Written by Gary North on February 25, 2017

The PDF lets people get access to books long out-of-print. It is a marvelous technology.

Recently, I sent off 15 volumes that are 40 years old to a company that converts books into PDFs. This is going to cost me about $500 to post these materials on this website. I am going to post them free of charge. I think they are that important.

If I were doing it the way that the Mises Institute did it, or if I were trying to make money selling printed books, I would do what Mises did: combine PDFs with print-on-demand books. It is an excellent marketing strategy. People who want to read a book can read it free of charge on-screen. They have to use a desktop or laptop computer. But nobody wants to read a long book on-screen. So, the next step for the person reading the book is to click the “print” button or icon. This way, for about two cents a page, a reader can get the book printed out. This is obviously a true believer. True believers own three hole punches. Then they insert the pages into a three-ring binder. Presto. You have a book.

The Mises Institute figured out the next step. Most people don’t want to have ugly, tall, three-ring binders filling their shelves. So, they take the next step. They order a book that was printed on demand. This is a sensible way to market to those people who still read books. The Mises Institute has sold a lot a books with this strategy.

Not every organization wants to sell books. I used to run an organization that did: the Institute for Christian Economics. I decided in December 2001 to shut it down. I had created it a quarter-century earlier in order to fund the typesetting, printing, and distribution of my books. I published other people’s books, too. The strategy worked, but I had to invest something like 20 hours a week free of charge to run the organization. I had to write monthly newsletters, write the cover letters, and hire two or three women who ran the bookselling and subscription operations. In 2001 realized that I could typeset a book with my own typesetting equipment, convert it to a PDF in less than a minute, and post the PDF on my website in less than a minute. Why should I ask people to donate money, which was no longer necessary?

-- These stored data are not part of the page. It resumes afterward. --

DFT results

Bi4 In1 Se7 (P-3m1); r2SCAN+rVV10; rate of change of the top mode's frequency with pressure: 2.4 cm-1/GPa; −d ln ω_max/d ln V: 0.42; smallest Gruneisen parameter of phonon modes at 50 cm-1 and above: 0.42; elastic bulk modulus: 32 GPa
Ba1 Nd2 Ni1 O5 (Immm); r2SCAN+U; rate of change of the top mode's frequency with pressure: 9.1 cm-1/GPa; −d ln ω_max/d ln V: 1.71; smallest Gruneisen parameter of phonon modes at 50 cm-1 and above: 1.0; elastic bulk modulus: 131 GPa
VRh (Cmmm); r2SCAN; rate of change of the top mode's frequency with pressure: 3.0 cm-1/GPa; −d ln ω_max/d ln V: 2.38; smallest Gruneisen parameter of phonon modes at 50 cm-1 and above: 1.8; elastic bulk modulus: 223 GPa
MgBeSi2P4 (I-4); r2SCAN; rate of change of the top mode's frequency with pressure: 8.2 cm-1/GPa; −d ln ω_max/d ln V: 1.39; smallest Gruneisen parameter of phonon modes at 50 cm-1 and above: -1.2; elastic bulk modulus: 88 GPa
LuBiO4 (C2/c); r2SCAN; rate of change of the top mode's frequency with pressure: 5.3 cm-1/GPa; −d ln ω_max/d ln V: 1.20; smallest Gruneisen parameter of phonon modes at 50 cm-1 and above: -2.0; elastic bulk modulus: 146 GPa
C15 LaIr2; r2SCAN; rate of change of the top mode's frequency with pressure: 3.2 cm-1/GPa; −d ln ω_max/d ln V: 3.14; smallest Gruneisen parameter of phonon modes at 50 cm-1 and above: -1.2; elastic bulk modulus: 186 GPa
CuSeO4·H2O (P-1); r2SCAN; rate of change of the top mode's frequency with pressure: -4.2 cm-1/GPa; −d ln ω_max/d ln V: -0.04; smallest Gruneisen parameter of phonon modes at 50 cm-1 and above: -0.19; elastic bulk modulus: 35 GPa
NbRh (P4/mmm); r2SCAN; rate of change of the top mode's frequency with pressure: 2.4 cm-1/GPa; −d ln ω_max/d ln V: 2.57; smallest Gruneisen parameter of phonon modes at 50 cm-1 and above: 2.57; elastic bulk modulus: 236 GPa
stannite CuZn2InS4; r2SCAN; rate of change of the top mode's frequency with pressure: 6.2 cm-1/GPa; −d ln ω_max/d ln V: 1.40; smallest Gruneisen parameter of phonon modes at 50 cm-1 and above: -0.6; elastic bulk modulus: 76 GPa
2H-SnS2 (P-3m1); r2SCAN+rVV10; rate of change of the top mode's frequency with pressure: 1.0 cm-1/GPa; −d ln ω_max/d ln V: 0.07; smallest Gruneisen parameter of phonon modes at 50 cm-1 and above: 0.07; elastic bulk modulus: 25 GPa; vs measured: bulk modulus 29 GPa (berndtite, single crystal, linear P-V fit to 5 GPa, static compression)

I have paid thousands of dollars to convert the books I published into PDFs. You can download them free of charge on this website. But this is not enough for some people. They think I ought to convert all the books into Kindle books, or some equivalent EPUB format. This would of course cost thousands more dollars. But that’s what they want me to do. They do not understand the fundamental principle of economics: at zero price, there is greater demand than supply. They say that they want to read my books on a smart phone.

This misunderstands what I am trying to do with my scholarly materials. No serious scholar reads an e-book. He cannot footnote specific pages. The book does not have numbered pages. It automatically formats itself to the size of the screen. A scholar wants a physical book in his lap, where he can mark it up. He will accept a PDF if he gets to read it for free. With a PDF, the pages stay consistent, so he can footnote them appropriately. In other words, people who change civilization don’t read e-books except to get a brief, overall view of the whole book. Then they either print out a PDF or they buy a print on demand book. My market is people who want to change civilization. It always has been.